The problem
Agents are trained to complete tasks. That works well when completion is observable: the code runs, the test passes, or the file exists. Research is different. There is rarely one natural stopping point. The same question can have a ten-minute answer, a two-hour answer, or a twenty-hour investigation, and each can look complete on the surface.
Most agents therefore stop at the earliest point where they have enough information to answer confidently. But confidence is not completeness. For questions that affect a company, a career, an investment, an investigation, or another important decision, the missing work is often where the value lives.
Our belief
The missing primitive in agentic research is explicit control over effort.

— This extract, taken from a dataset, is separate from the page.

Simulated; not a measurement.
{"formula": "Mg0.625Ag0.375Te", "space_group": "P6_3mc", "property": "random alloy", "of": {"alloy": "Mg1-xAgxTe", "x": 0.375}, "method": {"name": "r²SCAN+rVV10 on a special quasirandom cell of 64 atoms, at 0 K and without the entropy of mixing", "program": "The DFT code, and icet 4.0 for the arrangement", "known_error": "We have no test on such alloys, and in our tests on eight alloys of two metals, the mixing energy missed the measured or fitted one by 17 meV per atom on average, and by 48 in Cu–Au."}, "notes": ["The distances are means over each shared site's 4 nearest atoms.", "The formation energy is relative to hcp Mg, fcc Ag and trigonal Te."], "caution": "Some of these results are doubtful; see the notes after them.", "values": {"mixing_energy_meV_per_atom": 59.3, "interaction_parameter_eV_per_shared_site": 0.506, "formation_energy_eV_per_atom": -0.538, "net_spin_moment_μB_per_atom": 0.0, "density_g_per_cm3": 4.71, "volume_Å3_per_atom": 32.29, "volume_above_vegards_law_percent": 1.4, "mean_nearest_neighbour_distances_Å": {"Mg–Te": 2.78, "Ag–Te": 2.74}}, "structure": {"cell": {"a": 4.438, "c": 7.576}, "sites": [[{"Mg": 0.625, "Ag": 0.375}, "2b", "1/3", "2/3", 0], ["Te", "2b", "1/3", "2/3", 0.3637]], "relaxed_in": "r²SCAN+rVV10", "starting_structure": "one between the relaxed MgTe and AgTe, both begun in the structure of MgTe, which is a measured one from the Crystallography Open Database"}, "ground_state": {"method": "r²SCAN+rVV10", "program": "dft", "energy_above_hull_meV_per_atom": 137}, "notes_on_the_results": {"notes": ["The cell has no gap in r²SCAN+rVV10, so HSE06 wasn't run.", "AgTe keeps this space group, but differs much from MgTe in its atoms' places or its cell's shape, and the mixing energy and Vegard's law are taken from that form.", "Among measured and predicted phases the hull is of MgTe (P6_3mc), Ag2Te (P2_1/c) and MgTe2 (Pa-3), and lies 78 meV per atom below those end members.", "The mixing energy takes the end members on the cell's own k-points, and would be 59.4 meV per atom with them on their usual meshes. In our tests on small cells of metals, the k-points left errors of up to 4 meV per atom in the mixing energy.", "Neither end member was found to have moments, and the cell was started with parallel spins on Ag. Another cell, which was started without spin, gave a mixing energy of 59.3 meV per atom, at x = 0.375. No other start was tried, so a lower state may exist.", "The cell ended with next to no moment.", "The structure is the supercell's average, in MgTe's symmetry, and the atoms lie up to 0.42 Å from its sites. A learned potential took the relaxation's first steps, and DFT finished it."]}, "run_times": {"this_property": ["r²SCAN+rVV10 single point, 3 runs (4 atoms): from 4 s (75 k-points) to 5 s (320 k-points) on 4 vCPUs (Intel Xeon 6975P-C), summing to 14 s.", "r²SCAN+rVV10 relaxation (4 atoms, 75 k-points, 4 steps): 7 s on 4 vCPUs (AMD EPYC 9R45).", "r²SCAN+rVV10 single point with band energies, 2 runs (4 atoms, 75 k-points): 4 s (bands at 3 k-points) and 14 s (bands at 60 k-points) on 4 vCPUs (Intel Xeon).", "r²SCAN+rVV10+SOC single point with band energies (4 atoms, 75 k-points, bands at 9 k-points): 8 s on 4 vCPUs (Intel Xeon 6975P-C).", "r²SCAN+rVV10+SOC single point with band energies (4 atoms, 75 k-points, with a search for the band edges over many further k-points): 5 s on 16 vCPUs (AMD EPYC).", "The learned potential PET-MAD, first guess at the structure, which DFT may not use (4 atoms): 13 s on 4 vCPUs (AMD EPYC).", "r²SCAN+rVV10 single point, 10 runs (4 atoms): from 8 s (500 k-points, light settings) to 21 s (1,024 k-points) on 4 vCPUs (AMD EPYC), summing to 2.0 min.", "r²SCAN+rVV10 single point, 5 runs: from 8 s (8 atoms, 243 k-points, spin-polarised, light settings) to 4.0 min (64 atoms, 4×4×4 k-mesh) on 16 vCPUs (AMD EPYC), summing to 7.9 min.", "r²SCAN+rVV10 relaxation, 2 runs (4 atoms, 405 k-points): 10 s (2 steps) and 26 s (9 steps) on 4 vCPUs (AMD EPYC).", "r²SCAN+rVV10 relaxation, 4 runs: from 29 s (4 atoms, 2,304 k-points, 11 steps) to 4.4 min (64 atoms, 3×3×3 k-mesh, spin-polarised, 2 steps) on 16 vCPUs (AMD EPYC), summing to 11 min.", "r²SCAN+rVV10 single point with band energies (4 atoms, 500 k-points, bands at 158 k-points): 12 s on 4 vCPUs (AMD EPYC).", "The learned potential PET-OMat, relaxations of the shaken end members, with the choice of their supercell (64 atoms): 31 s on 4 vCPUs (AMD EPYC).", "icet and the learned potential PET-OMat, search for a special quasirandom structure, and its relaxation to start DFT from (64 atoms): 44 s on 4 vCPUs (AMD EPYC).", "r²SCAN+rVV10 relaxation, unconverged, 2 runs (64 atoms, 3×3×3 k-mesh, 6 steps): 4.4 min and 9.3 min (spin-polarised) on 16 vCPUs (AMD EPYC).", "Together these used 8.9 vCPU-hours.", "Of these, the runs added for a random alloy's supercell (methods run: r²SCAN+rVV10, a learned potential) used 8.9 vCPU-hours.", "A calculation may also rest on runs that weren't added for it.", "Its runs, timed or not, include those on its pure end members."]}}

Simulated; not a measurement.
{"series": "The step along [001] between (110) terraces, on the (210) faces of C11b crystals", "what_changes": "the crystal", "about": "These values are gathered from the members' own records, and the series may have further members that aren't given here. A pair of members is compared in the methods that have both. The methods disagree on it if two put it in opposite orders, each by more than any stated margin, and it's otherwise too close to tell if one is within that margin. Signs are counted likewise. A percentage is null where the mean size is within the margin. Agreement between methods doesn't show that they're right.", "quantities": [{"quantity": "the step's energy, in meV/Å", "methods_and_checks": ["Single points in VASP on PBEsol's structures, each stretched to the method's own bulk lattice, at 0 K and with no reconstruction. The method missed our check against 13 measured step energies: r²SCAN+rVV10 was within 20% on Cu, Ag, Pt and Pb, but far off on TiN(111) and Nb(110). Its dipoles were 28% and 76% under two measured ones."], "members": [{"member": "MoSi₂", "r²SCAN+rVV10": 171.1, "PBEsol": 172.1, "RPBE": 136.9, "LDA": 176.0}, {"member": "WSi₂", "r²SCAN+rVV10": 147.9, "PBEsol": 148.0, "RPBE": 113.6, "LDA": 152.5}], "agreement": {"margin": 3.0, "all methods": {"on_each_member's_sign": {"agree": 2, "disagree": 0}, "on_each_pair's_order": {"agree": 1, "disagree": 0}}, "PBEsol against r²SCAN+rVV10": {"on_each_member's_sign": {"agree": 2, "disagree": 0}, "on_each_pair's_order": {"agree": 1, "disagree": 0}, "mean_difference": 0.55, "mean_absolute_difference_as_percent_of_the_mean_size": 0.3, "mean_absolute_difference_in_changes_between_members_as_percent_of_their_mean_size": 3.9}, "RPBE against r²SCAN+rVV10": {"on_each_member's_sign": {"agree": 2, "disagree": 0}, "on_each_pair's_order": {"agree": 1, "disagree": 0}, "mean_difference": -34.2, "mean_absolute_difference_as_percent_of_the_mean_size": 21.5, "mean_absolute_difference_in_changes_between_members_as_percent_of_their_mean_size": 0.4}, "LDA against r²SCAN+rVV10": {"on_each_member's_sign": {"agree": 2, "disagree": 0}, "on_each_pair's_order": {"agree": 1, "disagree": 0}, "mean_difference": 4.75, "mean_absolute_difference_as_percent_of_the_mean_size": 3.0, "mean_absolute_difference_in_changes_between_members_as_percent_of_their_mean_size": 1.3}}}, {"quantity": "the step's dipole, in debye for each period", "methods_and_checks": ["Single points in VASP on PBEsol's structures, each stretched to the method's own bulk lattice, at 0 K and with no reconstruction. The method missed our check against 13 measured step energies: r²SCAN+rVV10 was within 20% on Cu, Ag, Pt and Pb, but far off on TiN(111) and Nb(110). Its dipoles were 28% and 76% under two measured ones."], "members": [{"member": "MoSi₂", "r²SCAN+rVV10": -0.78, "PBEsol": -0.594, "RPBE": -0.648, "LDA": -0.571}, {"member": "WSi₂", "r²SCAN+rVV10": -0.681, "PBEsol": -0.489, "RPBE": -0.537, "LDA": -0.474}], "agreement": {"margin": 0.02, "all methods": {"on_each_member's_sign": {"agree": 2, "disagree": 0}, "on_each_pair's_order": {"agree": 1, "disagree": 0}}, "PBEsol against r²SCAN+rVV10": {"on_each_member's_sign": {"agree": 2, "disagree": 0}, "on_each_pair's_order": {"agree": 1, "disagree": 0}, "mean_difference": 0.189, "mean_absolute_difference_as_percent_of_the_mean_size": 25.9, "mean_absolute_difference_in_changes_between_members_as_percent_of_their_mean_size": 6.1}, "RPBE against r²SCAN+rVV10": {"on_each_member's_sign": {"agree": 2, "disagree": 0}, "on_each_pair's_order": {"agree": 1, "disagree": 0}, "mean_difference": 0.138, "mean_absolute_difference_as_percent_of_the_mean_size": 18.9, "mean_absolute_difference_in_changes_between_members_as_percent_of_their_mean_size": 12.1}, "LDA against r²SCAN+rVV10": {"on_each_member's_sign": {"agree": 2, "disagree": 0}, "on_each_pair's_order": {"agree": 1, "disagree": 0}, "mean_difference": 0.208, "mean_absolute_difference_as_percent_of_the_mean_size": 28.5, "mean_absolute_difference_in_changes_between_members_as_percent_of_their_mean_size": 2.0}}}]}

Users should be able to answer a second question alongside the prompt: How much work do I want the agent to do? Webhound makes that effort legible by mapping budget to research time.

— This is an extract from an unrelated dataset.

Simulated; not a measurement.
{"formula": "K2InGaBr4", "space_group": "P2/m", "property": "orbital make-up of the electronic states", "method": {"name": "r²SCAN+rVV10, with Löwdin's projections of the states", "program": "our DFT code", "known_error": "In our tests on 61 crystals, our DFT code and VASP agreed within 0.05 eV on a centre and 1 point on a share nine times in ten, but another choice of orbitals often changes a share by 10 to 60% of itself, and typically moves a centre by 0.1 eV, or by 0.3 for an early metal's d and 0.7 for a metal's p."}, "notes": ["Our DFT code projects the states on free atoms' orbitals, made orthogonal by Löwdin's method, and our own script averages over energy, so counts and shares are approximate.", "A shell's centre is the mean energy of the middle 80% of its filled states, over all its element's atoms, and its marks are the means around their 10% and 90% points. Its count includes its share of the bonds, so a formally empty shell has one too.", "Energies are from the valence-band top, and states are counted down to −17 eV. A shell may have gaps between its marks, so its centre is a mean and needn't be a level. Weight in a distant band can pull a mark far out, and the centre too.", "The shares of the highest filled and the lowest empty state are means over any states that are degenerate with them. Those within 0.3 eV can differ, since a flatter band nearby can outweigh that state.", "The rest of the states lies in shells that aren't named, such as most elements' outer s, or in no orbital, as between the atoms. Most metals' empty p shells aren't projected on, so their neighbours' counts and shares take in part of that weight.", "These states are calculated without spin–orbit coupling, which would split Br 4p and In 5p.", "The remaining notes are on the crystal's structure and ground state.", "The gap of a halide in r²SCAN+rVV10 is typically 25 to 35% too narrow, by our tests."], "values": {"filled_shells": {"K 3p": {"electrons_per_atom": 6.0, "centre_eV": -12.94, "lower_mark_eV": -13.2, "upper_mark_eV": -12.8}, "In 5s": {"electrons_per_atom": 1.9, "centre_eV": -2.16, "lower_mark_eV": -4.1, "upper_mark_eV": -0.1}, "In 5p": {"electrons_per_atom": 0.8, "centre_eV": null, "lower_mark_eV": null, "upper_mark_eV": -2.1}, "Ga 4s": {"electrons_per_atom": 2.0, "centre_eV": -3.25, "lower_mark_eV": -4.6, "upper_mark_eV": -0.6}, "Ga 4p": {"electrons_per_atom": 0.8, "centre_eV": null, "lower_mark_eV": null, "upper_mark_eV": -2.1}, "Br 4p": {"electrons_per_atom": 5.5, "centre_eV": -2.18, "lower_mark_eV": -3.3, "upper_mark_eV": -1.1}}, "shares_within_0.3_eV_of_the_valence_band_top_percent": {"Br 4p": 50, "In 5s": 46, "the rest": 3}, "shares_within_0.3_eV_of_the_conduction_band_bottom_percent": {"Ga 4p": 40, "In 5p": 29, "Br 4p": 3, "the rest": 28}, "shares_of_the_highest_filled_state_percent": {"Br 4p": 55, "In 5s": 42, "the rest": 3}, "shares_of_the_lowest_empty_state_percent": {"Ga 4p": 37, "In 5p": 29, "the rest": 34}}, "structure": {"cell": {"a": 7.939, "b": 4.575, "c": 7.953, "beta": 109.35}, "sites": [["K", "1a", 0, 0, 0], ["K", "1f", 0, 0.5, 0.5], ["In", "1e", 0.5, 0.5, 0], ["Ga", "1g", 0.5, 0, 0.5], ["Br", "2m", 0.2498, 0, 0.7418], ["Br", "2n", 0.2554, 0.5, 0.2594]], "relaxed_in": "r²SCAN+rVV10", "starting_structure": "a calculated one from the Alexandria database"}, "ground_state": {"method": "r²SCAN+rVV10", "program": "our DFT code", "energy_above_hull_meV_per_atom": 103, "magnetic_order": "none"}, "notes_on_the_results": {"notes": ["Part of In 5p lies far down, among the s bands, which pull its lower mark down to −14.4 eV, and can pull its centre too, which comes out at −4.16 eV, so neither is given as a value.", "Part of Ga 4p lies far down, among the s bands, which pull its lower mark down to −14.4 eV, and can pull its centre too, which comes out at −3.91 eV, so neither is given as a value.", "The highest energy at which K 3p holds most of the states is −12.68 eV, and the next band begins 8.00 eV above that."]}, "run_times": {"this_property": ["Our DFT code, r²SCAN+rVV10 single point with density of states (8 atoms, 96 k-points, 768-point k-mesh for the density of states): 33 s on 16 vCPUs (Intel Xeon)."]}}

Budget is not merely pricing. It is a depth dial.
What Webhound is
Webhound is a research engine for questions where you want to control how much work goes into the answer. It starts with two inputs: a prompt and an effort budget. The budget acts as fuel for a broad, multi-source investigation, which Webhound assembles into a usable output.

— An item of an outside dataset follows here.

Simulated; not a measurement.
{"formula": "Ta2MoMn", "space_group": "Fm-3m", "property": "relaxed structure and formation energy", "method": {"name": "r²SCAN", "program": "dft", "known_error": "On magnetic metals in our tests, it missed measured formation enthalpies by 0.08 eV per atom and volumes by 2% on average. Its competing phases and elements may have used any of our builds. Put on one zero, their energies agreed within 0.13 meV per atom in nine of ten, but about one magnetic run in fifty ended in another state."}, "notes": ["A learned potential took the relaxation's first steps, and DFT finished it. No distortion of lower symmetry was looked for, except any that an order of spins or orbitals brings, so the crystal may be unstable against one.", "The values with spin–orbit coupling rest on a further run, with no atom moved and the spins started along c. All the others leave it out.", "The hull is built from a list of measured and predicted phases of these elements, in the same method. Most of those were relaxed by a learned potential and then loosely by DFT, which in a few left the potential's cell as it was.", "In our tests the cohesive energies of 22 transition metals missed by 0.4 eV per atom on average, and a compound carries its elements' errors in proportion.", "The states at the Fermi level are averaged over about 0.1 eV.", "The formation energy is relative to bcc Ta, bcc Mo and antiferromagnetic δ-Mn (lower in r²SCAN than its usual form).", "Our list of phases has no other structure of this formula, so none was compared.", "r²SCAN can give a metal moments that are too large, or that the real one lacks, and can choose the wrong order."], "values": {"formation_energy_eV_per_atom": -0.105, "energy_above_hull_meV_per_atom": 60, "cohesive_energy_eV_per_atom": 6.3, "band_gap_eV": 0.0, "states_at_fermi_level_per_eV_per_atom": 0.4, "unenhanced_sommerfeld_coefficient_mJ_per_K2_per_mol_of_atoms": 0.94, "density_g_per_cm3": 13.73, "volume_Å3_per_atom": 15.51, "magnetic_order": "ferromagnetic", "kind_of_order_is_decided_in_this_method": true, "net_moment_μB_per_formula_unit": 0.64, "formation_energy_with_spin_orbit_eV_per_atom": -0.115, "band_gap_with_spin_orbit_eV": 0.0, "states_at_fermi_level_with_spin_orbit_per_eV_per_atom": 0.42, "dimensions_of_bonding": 3, "is_polar": false, "nearest_neighbours_Å": {"Ta–Mn": 2.72, "Ta–Mo": 2.72}, "neighbours": {"Ta": "4 Mn at 2.72 Å, 4 Mo at 2.72 Å and 6 Ta at 3.14 Å", "Mo": "8 Ta at 2.72 Å and 6 Mn at 3.14 Å", "Mn": "8 Ta at 2.72 Å and 6 Mo at 3.14 Å"}, "lowest_mixture_of_other_formulas": [{"formula": "TaMn", "space_group": "Pm-3m", "share_of_atoms": 0.5, "formation_energy_eV_per_atom": -0.131, "structure_is_by_analogy": true}, {"formula": "TaMo", "space_group": "Pm-3m", "share_of_atoms": 0.5, "formation_energy_eV_per_atom": -0.199, "structure_is_from": "OQMD"}], "energy_above_that_mixture_meV_per_atom": 60}, "structure": {"cell": {"a": 6.284}, "sites": [["Ta", "8c", 0.25, 0.25, 0.25], ["Mo", "4a", 0, 0, 0], ["Mn", "4b", 0.5, 0.5, 0.5]], "relaxed_in": "r²SCAN", "before_relaxation": {"source": "a calculated one from the Alexandria database", "space_group": "Fm-3m", "cell": {"a": 6.307}, "sites": [["Ta", "8c", 0.25, 0.25, 0.25], ["Mo", "4a", 0, 0, 0], ["Mn", "4b", 0.5, 0.5, 0.5]]}}, "notes_on_the_results": {"notes": ["The relaxed crystal is itself among the listed phases, one built by analogy with a form of Ta₂MoFe."]}, "run_times": {"relaxation_and_ground_state": ["The learned potential PET-OMat, first guess at the structure, which DFT may not use (4 atoms): 9 s on 4 vCPUs (AMD EPYC).", "r²SCAN single point, 11 runs: from 4 s (4 atoms, 5×5×5 k-mesh, spin-polarised) to 50 s (16 atoms, 128 k-points, spin-polarised, light settings) on 4 vCPUs, summing to 3.7 min.", "r²SCAN relaxation, 4 runs (4 atoms): from 6 s (9×9×9 k-mesh, 4 steps) to 11 s (15×15×15 k-mesh, 5 steps) on 4 vCPUs, summing to 36 s.", "r²SCAN relaxation, 3 runs (spin-polarised): from 6 s (4 atoms, 15×15×15 k-mesh, 5 steps) to 10 s (8 atoms, 256 k-points, 8 steps) on 16 vCPUs (AMD EPYC), summing to 25 s.", "r²SCAN single point, 2 runs (4 atoms, spin-polarised, light settings): 8 s (432 k-points) and 9 s (8×8×8 k-mesh) on 4 vCPUs (Intel Xeon).", "r²SCAN relaxation, 2 runs (8 atoms, 256 k-points, spin-polarised, 9 steps): 56 to 61 s each on 16 vCPUs (AMD EPYC).", "r²SCAN single point with band energies (4 atoms, 15×15×15 k-mesh, bands at 132 k-points, spin-polarised): 11 s on 4 vCPUs (AMD EPYC).", "r²SCAN single point with density of states (4 atoms, 13×13×13 k-mesh, spin-polarised): 10 s on 4 vCPUs (AMD EPYC).", "r²SCAN+SOC single point with density of states (4 atoms, 13×13×13 k-mesh): 20 s on 16 vCPUs (AMD EPYC).", "Together these used 63 vCPU-minutes."]}}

Webhound is built to be used by your agent first. Your agent can hand Webhound a research task, choose how much effort it deserves, and use the result without having to supervise every search or repeatedly ask it to go deeper.
The final answer is not the entire product. A Webhound run also produces working documents that show the research taking shape. Your agent—or you—can inspect and use that work instead of receiving only a black-box answer.
Who it is for
Webhound is defined less by a traditional ICP than by the value of the question. It is for anyone facing a question where missing information costs more than the research: choosing a company or market, finding manufacturers, evaluating an executive, understanding a policy problem, uncovering journalistic leads, mapping a technical design space, or making a consequential personal decision.
Not every question needs Webhound. Simple questions should use simple tools. Webhound matters when controlling the amount of research can change the result.
Our commitments
- Depth must be controllable. The user—not the agent's default stopping behavior—decides how much effort the question deserves.
- The work must be inspectable. Working documents, sources, and the research trail are first-class product surfaces.
- More work must create more value. We optimize for better conclusions and discoveries, not activity, verbosity, or the appearance of rigor.
- The economics must stay honest. No subscription designed to profit from inactivity. Webhound wins when people find the research useful enough to run again.
- Breadth must still feel concrete. We can serve many kinds of users, but every explanation and product experience should make an immediate real-world use obvious.